Amidst rising tensions in the Middle East, oil markets have experienced volatility. Israel's deployment of ground forces into the Gaza Strip has not led to the expected surge in oil prices, as investors remain focused on the upcoming US Federal Reserve monetary policy meeting.
Global benchmark Brent crude oil price saw a decline of 1.06%, falling to $89.52 per barrel. Simultaneously, US West Texas Intermediate (WTI) crude oil price dropped by 1.16%, reaching $84.55 per barrel.
The Federal Reserve is anticipated to maintain existing interest rates at its forthcoming two-day meeting scheduled for later this week. This decision follows the backdrop of the US economy's robust 4.9% annual growth rate in the third quarter.
Israeli Prime Minister Benjamin Netanyahu, in a press conference held on Saturday, declared that Israel had entered a second phase of the conflict. He foresees a "long and difficult" campaign as the nation expands its ground operations in the Gaza Strip. Oil prices experienced an upward surge on Friday, with Brent crude briefly surpassing the $90 per barrel mark.

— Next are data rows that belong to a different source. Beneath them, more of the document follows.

Every entry in this file is a machine-learned estimate of what the listed functional would return, not a calculated or measured result. Some random noise has been added.

Estimated HSE06 trapping energy (energy released when the neutral cluster binds one more neutral interstitial) for one Mo atom in an interstitial position attached to the vacancy-centred Mg3V cluster in germanium: 2.28 eV.
For reference, the estimated HSE06 binding energy (energy released when two neutral defects form a neutral pair) for Al at a site normally held by La next to Zn substituting for La in hexagonal La2O3 is about 0.7 eV.
For the Hf4CuSi4/Si(110) heterointerface hosting substitutional Mg on the Si site (remark: an idealized interface), we find the estimated r2SCAN best-site segregation energy (interface minus semiconductor interior) to be about -2.67 eV.
Here the pair binding energy (energy of the isolated neutral defects minus that of the neutral pair) for a pair of adjacent defects in silicon comprising the F_Si substitutional defect and Sc on a host lattice site is given by estimated HSE06 as about 3.5 eV.
For the 1NN complex of an interstitial Ag atom with Hf on the Ge sublattice in SiGe (F-43m), the estimated HSE06 pairing energy (isolated neutral defects minus neutral pair, positive if bound) is about 2.0 eV.
Property: relaxed separation work (lower of the values for leaving the impurity on the film or on the substrate); system: the interface between Nb(110) and SrO-ended cubic perovskite-type SrTiO3(001) containing S at 1/2 monolayer coverage (remark: not checked against measurements); estimated r2SCAN value: 0.44 J/m2.
In the case of Pd on the B sublattice adjacent to a vacancy on the B sublattice in zinc-blende BAs, the neutral-state binding energy from estimated HSE06 is 3.0 eV.
Estimated HSE06 predicts the pair binding strength (energy by which the neutral pair lies below its separate neutral constituents) for interstitial N as a nearest neighbour of the Re-on-Ge substitution in SiGe (F-43m) to be 2.1 eV.
The estimated r2SCAN value of the bulk-to-interface transfer energy (dopant energy at the best interface site minus that in the semiconductor) for Al on the Si sublattice at the junction of PtZn (relaxed from COD 1522602) and Si(001) (remark: an idealized interface) is -1.8 eV.
Note on one Sb atom in place of a host Si atom at the interface of Si(110) with an overlayer of Ir2Si (remark: an idealized interface): segregation energy (energy change on moving the dopant from inside the semiconductor to its most stable interface site) with estimated r2SCAN is -0.6 eV.
With estimated r2SCAN, the relaxed work of separation (cost per unit area of detaching the film, with the impurity on the more favourable face) for Au(111) on SrMoO4(001) (scheelite structure) with H impurities at 1.4e15 cm⁻² where the two meet (remark: not checked against measurements) is 0.06 J/m2.
Estimated HSE06 predicts the pairing energy (isolated neutral defects minus neutral pair, positive if bound) for the F monovacancy adjacent to the Si_Ca substitutional defect in fluorite CaF2 to be about -1.1 eV.
Estimated binding energy (neutral pair relative to its separate neutral parts, positive if bound) for As substituting for Ge and the Cu-on-Ge substitution in adjacent positions in the SiGe lattice (estimated HSE06): 0.6 eV.
In the case of PtCoO2(11-20) (delafossite structure) coated with W(110), with Zr at 13.0 atoms per nm² at the boundary (remark: not checked against measurements), the relaxed work of separation (impurity left on the energetically preferred surface) from estimated r2SCAN is 3.9 J/m2.
We consider an interface holding S at a dose of 9.0e14 cm^-2 between Na(110) and N-ended tungsten carbide-type TaN(0001) (remark: this method has passed no lab check, and failed one on pairs that react), for which the estimated r2SCAN+rVV10 work of separation (relaxed, with the impurity staying on whichever surface gives the lower energy) is 0.4 J/m².

Calculated results with some random noise added

Task: estimate the approximate HSE06 result for O on C's site next to Ti on Si's site in 4H-SiC (P63mc).
Answer: binding energy (positive if they attract) (between neutral defects) 1.32 eV

Q: What does approximate HSE06 give for the complex formed by a zinc substitutional on aluminum and a carbon substitutional on oxygen (ZnAl–CO) in α-Al₂O₃ (R3̄c) (remark: C_O–Zn_Al(-2) is lower with its parts further apart)?
A: The transition level above valence band (-1/-2) is 4.37 eV.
Machine-learning estimates, not calculations

ML-estimated r2SCAN gives antimony hopping between interstitial positions in diamond-cubic silicon (Fd-3m, no. 227) (q=+3) a migration barrier of 1.59 eV. estimated HSE06 gives a manganese atom occupying a hafnium lattice site complexed with a silicon atom occupying a hafnium lattice site (Mn_Hf–Si_Hf) in polar orthorhombic hafnium oxide (Pca2_1, no. 29) an E_b (neutral defects, positive = bound) of 0.34 eV.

These calculated values have been blurred a little, so none is exact

Calculations on Si on Hf's site next to a vacancy of Hf in HfSiO4 (I41/amd) with approximate DFT-HSE06 yield a trap depth E_c − E_t (−/2−) of 6.13 eV.
Calculations on diffusion of interstitial Cu in orthorhombic YF3 (q = +1) with approximate DFT-r2SCAN yield an energy barrier for migration along [0 1 0] of 0.71 eV.
With approximate DFT-HSE06, we obtain for the (P(In) + Si(In)) complex in zinc-blende InP a trap level E_t − E_v (3+/2+) of 0.85 eV.
Calculations on the (Cd(Ga) + Li(Ga)) complex in hexagonal GaN with approximate DFT-HSE06 (remark: the host may rearrange around Cd_Ga–Li_Ga(0)) yield a trap level E_t − E_v (0/2−) of 1.11 eV.
Calculations on V(Al)-mediated Fe(Al) diffusion in θ-Al2O3 (q = -3, unpaired electrons: 5) with approximate DFT-r2SCAN yield an energy barrier for migration along [0 1 0] of 2.95 eV.
Calculations on diffusion of interstitial Fe in ordered zinc-blende Si0.5Ge0.5 (q = 0, unpaired electrons: 2) with approximate DFT-r2SCAN (remark: The search reached its limit of time before it had tried every likely hop, so a lower path is likelier than usual) yield a migration energy (E_m) for three-dimensional transport of 1.2 eV.
With approximate DFT-HSE06, we obtain for the (Zn(Cu) + H(i)) complex in cuprite (Cu2O) (remark: the host may rearrange around H_i(-1)) an association energy ((Zn(Cu)-H(i))′ from Zn(Cu)^× + H(i)′, energy released on pairing) of 0.28 eV.
Calculations on the (Al(Hf) + N(O)) complex in monoclinic HfO2 (P21/c) with approximate DFT-HSE06 (remark: Al_Hf–N_O(+4) has rearranged away from the named sites) yield a trap level E_t − E_v (4+/3+) of 0.47 eV.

Surrogate-model predictions

When MgAl$_{2}$O$_{4}$(111) (Fd-3m)/AlGa$_{3}$N$_{4}$(010) (Cm) [wurtzite (11-20)] is calculated with ML-estimated r²SCAN+rVV10, the interfacial work of separation is 2.3 J/m².

We ran ML-estimated r²SCAN+rVV10 on ZnGeAs$_{2}$(110) (I-42d)/Si$_{3}$Ge(112) (P-4m2) [diamond structure (110)] and found that its interfacial work of separation is 2.4 J/m².

When Fm-3m YSe(100) on P63/mmc Cr2AlC(10-10) is calculated with ML-estimated r²SCAN+rVV10, the interfacial work of separation is 1.1 J/m².

When Pt(111) on ZnAl2O4(001) (spinel structure) is calculated with ML-estimated r²SCAN+rVV10 (remark: this method failed a lab check: a work of adhesion's change between two substrates), the interfacial work of separation is 1 J/m².

When W(110) (Im-3m)/ErSb(100) (Fm-3m) is calculated with ML-estimated r²SCAN+rVV10, the interfacial work of separation is 2.6 J/m².

When P63/mcm Hf5Ge3(10-10) on Fm-3m LaN(100) is calculated with ML-estimated r²SCAN+rVV10 (remark: this method failed a lab check: work of separation), the interfacial work of separation is 2.7 J/m².

When CoAl$_{2}$O$_{4}$(100) (Fd-3m)/Zn$_{3}$P$_{2}$(001) (P4$_{2}$/nmc) is calculated with ML-estimated r²SCAN+rVV10, the interfacial work of separation is 1.3 J/m².

When P21/m NbSe3(001) on I4/mcm Nb5Si3(100) is calculated with ML-estimated r²SCAN+rVV10, the interfacial work of separation is 2.7 J/m².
Neither calculated nor measured, every value below is a machine-learned model's estimate of what the named method would find. Some random noise has been added.

The table lists the ML-predicted HSE06 overall cluster binding energy (all species neutral, positive when more stable than the fully separated parts) for a vacant site bordered by one Sb and three Bi in substitutional positions in Si as about 6.7 eV.
Using ML-predicted HSE06, we find that the pairing energy (isolated neutral defects minus neutral pair, positive if bound) for the 1NN complex of Al at a site normally held by Hf with a single N atom replacing O in monoclinic HfO2 is 0.49 eV.
[ML-predicted r2SCAN] The dopant segregation energy (best interface site relative to the semiconductor interior, negative if the interface is preferred) for a single N atom replacing Si at the junction of Hf2Si and SiGe(001) (remark: an idealized interface) is -4.2 eV.
Turning to an interstitial O atom trapped by a vacancy whose nearest neighbours include two As in Ge, the ML-predicted HSE06 interstitial binding energy (relative to the existing neutral cluster and a distant neutral interstitial, positive if bound) amounts to 1.6 eV.
In ML-predicted r2SCAN, the segregation energy per dopant atom associated with an interstitial Ta atom at the interface of Si(111) with an overlayer of VCoSi (remark: an idealized interface) is -2.67 eV.
With the ML-predicted r2SCAN functional, the segregation energy (negative when the best interface site is more stable than a site inside the semiconductor) for Al at an interstitial site at an interface site in the V3Ge/SiGe(110) stack (remark: an idealized interface) works out to -2.8 eV.
The binding energy (neutral pair relative to its separate neutral parts, positive if bound) that ML-predicted HSE06 assigns to Ni at a site normally held by Ge and one Bi atom in place of a host Ge atom on neighbouring sites in SiGe (F-43m) is 1.5 eV.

However, some analysts have pointed out that the oil market may have underestimated the likelihood of a substantial Israeli ground incursion in Gaza and the potential for a broader regional conflict. While US crude futures have seen an increase of only 3.3% since October 7, the potential for a broader conflict continues to keep markets on edge.
Market participants are now expected to factor in an additional war-risk premium due to these recent developments. Analysts like McNally and ANZ anticipate that this added risk premium may influence the price of crude oil throughout the week.
Furthermore, the escalation of this conflict raises concerns about supply disruptions that have been a concern since the start of the current geopolitical situation, according to certain Tier 1 investment banks.
Although both Israel and the Palestinian territories are not major oil players, the geographical location of the conflict within a key oil-producing region has raised concerns that the war could extend beyond Gaza. US National Security Advisor Jake Sullivan has acknowledged an "elevated risk" of the conflict spreading to other parts of the Middle East.
Of particular concern is the potential involvement of Iran in the conflict. Iran, a significant oil producer, is expected to align against Israel if it becomes embroiled in the situation. Israel's military has accused Iran of orchestrating attacks by militia groups it supports in various regions and aiding Gaza troops with intelligence. Additionally, Iran is deploying an online messaging campaign to bolster anti-Israel sentiment.
Bank of America has cautioned that retaliation against Tehran could jeopardise vessel passage through the Strait of Hormuz, a crucial channel recognised as the world's most vital oil transit chokepoint. The bank's note suggests that if the strait were to be closed, oil prices could surge beyond $250 per barrel.